13. SSI’s Motion for a New Trial
SSI moved for a new trial, limited to the issue of the appropriate remedy for SSI’s misconduct. For the first time, SSI proposed an alternative to a terminating sanction, consisting of a change in trial counsel, employment of “Document Review Counsel” to isolate tainted documents from new trial counsel, and a series of prophylactic court orders. The proposal was supported by declarations from SSI’s attorneys who had reviewed the Disney documents taken by Sands. Each concluded that the documents “would add nothing to [SSI’s] case.” Further, SSI argued that its proposal did “not rely on promises or assurances by [SSI] or by its principals.” SSI presented no declarations from Slesinger, Lasswell, or Bentson concerning their use or retention of stolen documents.
The trial court denied SSI’s motion for a new trial. It explained that SSI’s proposed remedy could not purge the illicitly obtained information from the minds of SSI’s principals, and could not ensure that they would not use the information in shaping SSI’s litigation strategy.
DISCUSSION
A. Inherent Power to Dismiss
SSI’s presents a multifaceted challenge to the trial court’s reliance on its inherent power to dismiss SSI’s lawsuit. According to SSI, California trial courts have no inherent power to dismiss a case as a sanction for misconduct. Relying primarily on Lyons v. Wickhorst (1986) 42 Cal.3d 911, 915 [231 Cal.Rptr. 738, 727 P.2d 1019] (Lyons), and Bauguess v. Paine (1978) 22 Cal.3d 626, 634-639 [150 Cal.Rptr. 461, 586 P.2d 942] (Bauguess), SSI asserts that a trial court’s inherent power to terminate litigation is confined to cases in which the plaintiff has unreasonably delayed in prosecuting the action, or in which the plaintiff’s claim is a sham or fictitious. Further, SSI argues that the existence of an inherent power to dismiss is inconsistent with the state constitutional right to a jury trial. Finally, SSI suggests that even if the inherent power to terminate an action for misconduct exists, the power can be exercised only when the party to be sanctioned has violated a court order.

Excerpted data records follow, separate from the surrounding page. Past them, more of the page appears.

trigonal CdS (space group P3221, #154), O_S, in the growth that favours it most
functional: ML-r²SCAN+rVV10 with HSE06 band edges
remark: further charges may be stable
E_form at the VBM (q = -1): 3.38 eV

monoclinic ordered AgInTe0.5Se1.5 (space group C2, #5), N_Se, in the growth that favours it most
functional: ML-r²SCAN+rVV10 with HSE06 band edges
remark: further charges may be stable
E_form at the VBM (q = -1): 3.69 eV

monoclinic ordered ZnSnAs0.5P1.5 (space group C2, #5), C_As, in the growth that favours it most
functional: ML-r²SCAN with HSE06 band edges
remark: further charges may be stable
E_form at the VBM (q = -1): 2.99 eV

monoclinic BaS2 (space group C2/c, #15), Cl_S, in the growth that favours it most
functional: ML-r²SCAN+rVV10 with HSE06 band edges
remark: further charges may be stable
E_form at the VBM (q = -1): 2.92 eV

tetragonal AgCuCdSiS4 (space group I-4, #82), vanadium substitutional on Cu, in the growth that favours it most
functional: ML-r²SCAN with HSE06 band edges
remark: further charges may be stable
E_form at the VBM (q = -1): 5.16 eV

Nb4Cr3Sb2O24 (space group P1), interstitial O, in the growth that favours it most
functional: ML-r²SCAN with HSE06 band edges
remark: further charges may be stable
E_form at the VBM (q = -1): 4.88 eV

orthorhombic ScNbO4 (space group Pnc2, #30), Tm_Sc, in the growth that favours it most
functional: ML-r²SCAN with HSE06 band edges
remark: further charges may be stable
E_form at the VBM (q = -1): 5.20 eV

Cu2ZnSiS4 (space group Pc), interstitial H, in the growth that favours it most
functional: ML-r²SCAN with HSE06 band edges
remark: further charges may be stable
E_form at the VBM (q = -1): 3.40 eV

cubic Ca3Al2Si3O12 (space group Ia-3d, #230), Er_Ca, in the growth that favours it most
functional: ML-r²SCAN with HSE06 band edges
remark: further charges may be stable
E_form at the VBM (q = -1): 9.12 eV

rhombohedral Pb2ZrGeO6 (space group R3m, #160), H_i, in the growth that favours it most
functional: ML-r²SCAN with HSE06 band edges
remark: further charges may be stable
E_form at the VBM (q = -1): 5.15 eV

GaAl2As3 (space group Cc), As on Ga's site, in the growth that favours it most
functional: ML-r²SCAN with HSE06 band edges
remark: further charges may be stable
E_form at the VBM (q = -1): 3.73 eV

BaAl2Ge2O8 (space group C2/c), Al on Ge's site, in the growth that favours it most
functional: ML-r²SCAN with HSE06 band edges
remark: further charges may be stable
E_form at the VBM (q = -1): 3.76 eV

ML-DFT (r2SCAN) predicts that Os3Ti on amorphous SiO2 (remark: a learned potential made the glass; this method failed a lab check) has an effective gate work function φm,eff of 4.24 eV.
ML-DFT (r2SCAN) gives Cu2O2Sr (20-3) (space group C2/m) a surface formation energy of 0.60 J/m^2.
ML-r2SCAN and r2SCAN+rVV10 gives STe2Y2 (space group Cmcm) a static εr of 18.5.
ML-DFT (r2SCAN) predicts that amorphous Al47Sr36Si17 oxide (remark: a learned potential made the glass) has a predicted band gap (tail states included) of 4.01 eV.
ML-DFT (r2SCAN) gives a v_Pd⁰ center in Pd2RhTa (space group Pmmn) (under palladium-rich conditions) a defect formation energy of 2.02 eV.
ML-r2SCAN+rVV10 with HSE06 band edges predicts that the hafnium(0001)/ML titanium trisulfide contact (remark: this method failed a lab check) has an n-type barrier height of -0.02 eV.
ML-DFT (r2SCAN) predicts that AgAlMg2Se4 (space group I-42m) (300 K) has a lattice thermal conductivity without isotope scattering of 2.72 W/m-K.
ML-hybrid DFT (HSE06) gives C12H14O16Zn3 (100) (space group P-1) (from the bulk band edges) an IP of 7.85 eV.
ML-DFT (r2SCAN) predicts that AgMoO8TeV (space group P-1) has an electron effective mass m* of 4.7 m_e.
ML-HSE06+SOC gives the junction between indium phosphide and Al0.875Ga0.125As0.75Sb0.25, pseudomorphic on InP(001) (remark: this method failed a lab check) an Ec(Al0.875Ga0.125As0.75Sb0.25) - Ec(InP) of 0.48 eV.
ML-r2SCAN+rVV10 with HSE06 band edges gives the titanium aluminide (101)/lithium tantalate (10−10) interface an n-type barrier height of 0.77 eV.
ML-hybrid DFT (HSE06) gives Ag3S2Te2V (010) (space group Cmm2) (from the bulk band edges) an IP of 5.12 eV.
ML-r2SCAN+rVV10 gives C16Br10S2 (space group P-1) an electron effective mass m* of 2.17 m_e.
ML-HSE06 on a learned potential's paths predicts that K migration by the vacancy mechanism in KUO2(VO3)3 (space group C2/c) (charge: 1, path: the easiest) has a diffusion energy barrier of 1.26 eV.
ML-DFT (r2SCAN) gives Er2Sc3Al (space group R-3m) a Drude plasma energy ħΩ_p of 2.40 eV.
ML-DFT (r2SCAN) gives K3SiTe3 (11-1) (space group C2/m) a surface formation energy of 0.21 J/m^2.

formula & method & remark & E$_{c}$ − E$_{F}$ at the interface [eV] \\
\hline
V$_{3}$Si in contact with ZnO(0001) & ML-r2SCAN with HSE06 band edges & this method failed a lab check & -0.65 \\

# Neural-network predictions for known or invented materials (not simulated directly)

ML-r2SCAN+rVV10 predicts that BaY5Te6 [C2/m] has a lowest volume plasmon energy Ep of 12.2 eV. ML-DFT-r2SCAN gives Y4ScPt5 [P4/mmm] a lowest volume plasmon energy Ep of 11.6 eV. ML-DFT-r2SCAN predicts that ScMgRhAu [Pm] has a lowest volume plasmon energy Ep of 11.7 eV. ML-DFT-r2SCAN gives TiCoIn [Pmm2] a lowest volume plasmon energy Ep of 14.2 eV. ML-DFT-r2SCAN gives Y4Pd15Sn [P4/mmm] a lowest volume plasmon energy Ep of 9.5 eV. ML-DFT-r2SCAN predicts that ZrPd6Pt [P4/mmm] has a lowest volume plasmon energy Ep of 9.5 eV. ML-DFT-r2SCAN predicts that Ni6GeSe2 [P21/m] has a lowest volume plasmon energy Ep of 19.5 eV. ML-DFT-r2SCAN predicts that SrCo4SbSn2 [P4/mmm] has a lowest volume plasmon energy Ep of 14.6 eV. ML-DFT-r2SCAN predicts that Ag3ZnGa6 [P3m1] has a lowest volume plasmon energy Ep of 12.5 eV. ML-DFT-r2SCAN predicts that Ba2Au4Pt3Al [P-4m2] has a lowest volume plasmon energy Ep of 10.3 eV. ML-DFT-r2SCAN predicts that Ca6Sc2Ni3Pd3 [P2/c] has a lowest volume plasmon energy Ep of 9.9 eV. ML-DFT-r2SCAN predicts that Ti3Au [Pmmn] has a lowest volume plasmon energy Ep of 13.9 eV. ML-DFT-r2SCAN predicts that La2Al4PdSn [Amm2] has a lowest volume plasmon energy Ep of 13.2 eV. ML-DFT-r2SCAN gives Mo4C2SbTe [P-6m2] a lowest volume plasmon energy Ep of 20.9 eV. ML-DFT-r2SCAN predicts that Zr15ScAl10NiIr [I4/mmm] has a lowest volume plasmon energy Ep of 16.1 eV. ML-DFT-r2SCAN gives La3Zn3Fe2Ag2Pd9 [P4/mmm] a lowest volume plasmon energy Ep of 10.5 eV. ML-DFT-r2SCAN gives Hf4Cu3Ir [I4/mmm] a lowest volume plasmon energy Ep of 14.9 eV. ML-DFT-r2SCAN gives Ca2RhPtC [P4/mmm] a lowest volume plasmon energy Ep of 9.7 eV. ML-DFT-r2SCAN gives DyFeH [Pmma] a lowest volume plasmon energy Ep of 14.6 eV. ML-DFT-r2SCAN gives Ni2Mn5Pt [I4/mmm] a lowest volume plasmon energy Ep of 13.8 eV. ML-DFT-r2SCAN gives Mg2Cu3Sb [P63/mmc] a lowest volume plasmon energy Ep of 14.6 eV. ML-r2SCAN+rVV10 predicts that CaHf5Te6 [C2/m] has a lowest volume plasmon energy Ep of 18.1 eV. ML-DFT-r2SCAN predicts that ordered SnMnGa0.5Al1.5 [Cm] has a lowest volume plasmon energy Ep of 15.6 eV. ML-DFT-r2SCAN predicts that La6Ge3Ir6Pd [Pnnm] has a lowest volume plasmon energy Ep of 13.0 eV.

None of SSI’s contentions is well taken. SSI misconstrues Lyons and Bauguess, and misconceives the nature and scope of inherent judicial power.
The doctrine of inherent judicial power—that is, the existence of power vested in courts by their creation, and independent of legislative grant—developed early in English common law “along two paths, namely, . . . punishment for contempt of court and of its process, and . . . regulating the practice of the court and preventing the abuse of its process.” (Jacob, The Inherent Jurisdiction of the Court (1970) 23 Current Legal Problems 23, 25.) American courts embraced the doctrine as part of their common law heritage. As early expressed by the United States Supreme Court, courts possess powers that “necessarily result . . . from the nature of their institution,” powers that “cannot be dispensed with . . . , because they are necessary to the exercise of all others.” (United States v. Hudson (1812) 11 U.S. 32, 34 [3 L.Ed. 259]; see Meador, Inherent Judicial Authority in the Conduct of Civil Litigation (1995) 73 Tex. L.Rev. 1805, 1806, 1815-1816 (Meador).)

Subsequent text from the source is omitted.